After completion of argument in relation to whether a Faure warning should be given concerning Chhen So, I raised the issue of corroboration with the respective counsel.
Counsel for the defence submitted that I should direct the jury that, as a matter of law, witnesses in relation to whom I give a warning can not corroborate each other. As he had submitted in the first trial, he submitted I should not go into detail about the possibility of collusion. I set out the relevant sequence of events in relation to the possibility of collusion in my ruling in relation to the first trial. There has been further relevant evidence in this trial. In the circumstances I have determined to take the course which he has submitted I should, as I did in the earlier trial.
The Crown submitted that there are four pieces of evidence that could corroborate the evidence of the witnesses which are the subject of a warning.

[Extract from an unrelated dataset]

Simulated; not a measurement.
{"formula": "Cu3RuF8", "space_group": "P2_1", "property": "relaxed structure and formation energy", "method": {"name": "r²SCAN+U (U = 3 eV on Cu)", "program": "dft", "known_error": "On oxides, oxysalts and halides of mono- and divalent Cu in our tests, each left out of the fit of its elements' energies, it missed measured formation enthalpies by 0.02 eV per atom on average. Its competing phases and elements may have used any of our builds. Put on one zero, their energies agreed within 0.13 meV per atom in nine of ten, but about one magnetic run in fifty ended in another state."}, "notes": ["A learned potential took the relaxation's first steps, and DFT finished it. No distortion of lower symmetry was looked for, except any that an order of spins or orbitals brings, so the crystal may be unstable against one.", "The hull is built from a list of measured and predicted phases of these elements, in the same method. Most of those were relaxed by a learned potential and then loosely by DFT, which in a few left the potential's cell as it was.", "The energies of the metals with a U, and of O₂, F₂ and Cl₂, each have a shift that is fitted to measured formation enthalpies.", "The states at the Fermi level are averaged over about 0.1 eV.", "A label such as Cu1 counts that element's sites, in the structure's order.", "The formation energy is relative to Cu's fitted energy, hcp Ru and F₂'s fitted energy.", "Our list of phases has no other structure of this formula, so none was compared.", "The calculation leaves out spin–orbit coupling, which is strong on Ru, and can change or remove the moments, and with them the order and any gap.", "r²SCAN+U can choose the wrong magnetic order, or give one to a crystal that really has none.", "With a U, an order of the d orbitals can distort a crystal far more than it really does."], "caution": "Some of these results are doubtful; see the notes after them.", "values": {"formation_energy_eV_per_atom": -1.734, "energy_above_hull_meV_per_atom": 92, "band_gap_eV": 0.0, "states_at_fermi_level_per_eV_per_atom": 0.31, "unenhanced_sommerfeld_coefficient_mJ_per_K2_per_mol_of_atoms": 0.74, "density_g_per_cm3": 4.95, "volume_Å3_per_atom": 12.4, "magnetic_order": "ferromagnetic", "kind_of_order_is_decided_in_this_method": false, "net_moment_μB_per_formula_unit": 3.0, "dimensions_of_bonding": 3, "is_polar": true, "nearest_neighbours_Å": {"Cu–F": 1.9, "Ru–F": 1.96}, "neighbours": {"Cu1": "6 F at 1.96 to 2.47 Å [CuF₆ octahedron, uneven bonds, angles 72 to 101°]", "Cu2": "6 F (4 at 1.90 to 2.00 and 2 at 2.28 to 2.31 Å) [CuF₆ octahedron, uneven bonds, angles 75 to 104°]", "Cu3": "6 F (5 at 1.98 to 2.28 and 1 at 2.60 Å) [CuF₆ octahedron, uneven bonds, angles 67 to 101°]", "Ru": "6 F at 1.96 to 2.01 Å [RuF₆ octahedron, angles 82 to 98°]", "F1 and F8": "2 Cu (1 at 1.96 to 1.98 and 1 at 2.47 to 2.60 Å) and 1 Ru at 1.96 to 1.97 Å", "F2 and F6": "1 Ru at 1.99 to 2.00 Å and 2 Cu (1 at 2.00 to 2.02 and 1 at 2.28 to 2.31 Å)", "F3": "2 Cu at 1.99 and 2.16 Å and 1 Ru at 2.01 Å", "F4": "3 Cu (1 at 1.90, 1 at 2.00 and 1 at 2.21 Å)", "F5": "3 Cu (1 at 1.92, 1 at 1.97 and 1 at 2.21 Å, the nearest two 105° apart)", "F7": "2 Cu at 2.00 and 2.28 Å and 1 Ru at 2.01 Å"}, "shortest_distances_of_other_pairs_Å": {"Cu–Cu": 3.05, "Cu–Ru": 3.18}, "lowest_mixture_of_other_formulas": [{"formula": "CuF2", "space_group": "P2_1/c", "share_of_atoms": 0.625, "formation_energy_eV_per_atom": -1.878, "structure_is_from": "the Materials Project"}, {"formula": "CuRuF6", "space_group": "P-1", "share_of_atoms": 0.333, "formation_energy_eV_per_atom": -1.959, "structure_is_from": "OQMD"}, {"formula": "Ru", "share_of_atoms": 0.042}], "energy_above_that_mixture_meV_per_atom": 92}, "structure": {"cell": {"a": 4.524, "b": 10.306, "c": 6.386, "beta": 90.75}, "sites": [["Cu", "2a", 0.2173, 0, 0.2538], ["Cu", "2a", 0.2517, 0.7344, 0.0299], ["Cu", "2a", 0.2774, 0.4617, 0.2157], ["Ru", "2a", 0.2544, 0.7351, 0.532], ["F", "2a", 0.0043, 0.5786, 0.5174], ["F", "2a", 0.0186, 0.8283, 0.3117], ["F", "2a", 0.0358, 0.8039, 0.7804], ["F", "2a", 0.0504, 0.5726, 0.014], ["F", "2a", 0.4447, 0.8998, 0.048], ["F", "2a", 0.461, 0.664, 0.2835], ["F", "2a", 0.4916, 0.1515, 0.245], ["F", "2a", 0.4926, 0.8944, 0.5427]], "relaxed_in": "r²SCAN+U (U = 3 eV on Cu)", "before_relaxation": {"source": "a calculated one from the Alexandria database", "space_group": "C222", "cell": {"a": 5.445, "b": 9.642, "c": 6.41}, "sites": [["Cu", "2a", 0, 0, 0], ["Cu", "4k", 0.25, 0.25, 0.766], ["Ru", "2d", 0, 0, 0.5], ["F", "4g", 0, 0.2022, 0], ["F", "4h", 0, 0.2074, 0.5], ["F", "8l", 0.2437, 0.0148, 0.7287]]}}, "notes_on_the_results": {"notes": ["The crystal's relaxation began in space group C222 with 12 atoms in the primitive cell, and didn't keep that symmetry.", "Through their 6 F, Cu1 and Cu3 each share edges with 1 Cu and 1 Ru, and corners with 6 Cu (Cu–F–Cu 118 to 133°) and 2 Ru. Through its 6 F, Cu2 shares edges with 2 Cu and 2 Ru, and corners with 4 Cu (Cu–F–Cu 118 to 130°). Through its 6 F, Ru shares edges with 4 Cu, and corners with 4 Cu.", "The magnetic order is undecided, since an order that lay near or below parallel spins in rougher runs has no final run on this structure.", "Occupations of the d shells' natural orbitals, out of 1 for each spin, with U = 3 eV on Cu: Cu2, majority 1.00 × 3, 0.99 × 2 and minority 1.00 × 3, 0.99, 0.32; Cu1, majority 1.00 × 3, 0.99 × 2 and minority 1.00 × 3, 0.99, 0.41; Cu3, majority 1.00 × 4, 0.99 and minority 1.00 × 2, 0.99 × 2, 0.74.", "The electrons with a U may settle in several states, and this is the lowest that a search found in this cell. The orbitals with a U have less symmetry than the starting structure, and the atoms were free to follow.", "Any gap is under 0.05 eV. Its Fermi level lies about 0.2 eV above a gap of about 0.3 eV, with 2 electrons between them for every 24 atoms.", "The crystal comes out as a metal with its U, which suits insulators: a U favours moments, and an order of charges or orbitals that would open a gap can be missed."]}, "run_times": {"relaxation_and_ground_state": ["The learned potential PET-MAD, first guess at the structure, which DFT may not use (12 atoms): 15 s on 4 vCPUs (AMD EPYC).", "r²SCAN+U single point, 12 runs (12 atoms): from 18 s (180 k-points, light settings) to 39 s (216 k-points, spin-polarised, light settings) on 4 vCPUs, summing to 5.8 min.", "r²SCAN+U single point, 61 runs (spin-polarised): from 11 s (12 atoms, 180 k-points, light settings) to 5.3 min (48 atoms, 144 k-points) on 16 vCPUs (AMD EPYC), summing to 57 min.", "r²SCAN+U search for the lowest filling of the orbitals, 3 runs (spin-polarised, light settings): from 97 s (12 atoms, 3×3×3 k-mesh) to 2.7 min (48 atoms, 6 k-points) on 4 vCPUs (AMD EPYC), summing to 6.0 min.", "r²SCAN+U relaxation, 20 runs (spin-polarised): from 27 s (12 atoms, 240 k-points, 6 steps) to 20 min (48 atoms, 150 k-points, 39 steps) on 16 vCPUs, summing to 71 min.", "r²SCAN+U single point with band energies, 2 runs (24 atoms, 288 k-points, spin-polarised): 92 s (bands at 30 k-points) and 3.1 min (bands at 255 k-points) on 16 vCPUs (AMD EPYC).", "Together these used 36 vCPU-hours."]}}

They are:
1.The three consciousness of guilt lies.
2.The Tourangi tape.
3.The Chhen So admission.
4.The Crown circumstantial case.
Given the ruling I had made in relation to Chhen So, counsel for the defence accepted that the first three items were capable of corroborating the witnesses the subject of a warning.[5]
[5]R v White (Number 1) [2007] VSCA 452W
On Friday 9 November I clarified with counsel that the Crown relies on both the suggested use of “us” and the suggested detailed knowledge in relation to the Tourangi tape and that defence counsel accepts that both aspects of the Tourangi tape are capable of constituting corroboration.
The Crown rely on the detail of the Tourangi conversation as revealing knowledge which could only have come from being there, as well as the suggested use of the word “us”. Defence counsel submitted (as he had in the first trial) that I should not analyse the detail in order to differentiate between evidence of knowledge of detail which could be assessed by reference to evidence of witnesses who were not the subject of a warning, such as Carmen Santilli’s evidence of the guard making a gesture or moving his hand, and evidence of knowledge of detail which could only be assessed by reference to evidence of witnesses which were the subject of a warning, such as the argument between the Kohunuis in the car. As I did in the first trial, I will proceed as defence counsel submitted I should, emphasising the need to set the evidence of the witnesses to be corroborated aside when considering corroboration but not going through the tape either by addressing the specific details, or by giving contrasting examples of details, such as the Santilli example and the Kohunui argument example.
I suggested to counsel for the Crown that if the evidence of the witnesses the subject of a warning were taken away, there would be little left of the Crown circumstantial case, other than the evidence of the $4,000 given to the accused by Chhen So and the phone records. I observed that that did not seem to me to be sufficient evidence in itself to constitute evidence of both the fact of the crime in question having been committed and the fact that the accused committed it.[6] I also suggested that it would make it complicated to divide the Crown circumstantial case into the part that was corroborative and the part that was not. Counsel for the Crown did not press the matter.
[6]R v Galluzzo (1986) 23 A Crim R 211, 215, and R v Rayner [1998] 4 VR 818, 852.
I ruled that the evidence capable of corroborating the witnesses the subject of a warning are the three consciousness of guilt lies, the Tourangi tape, and Chhen So’s evidence concerning what the Crown contends is an admission.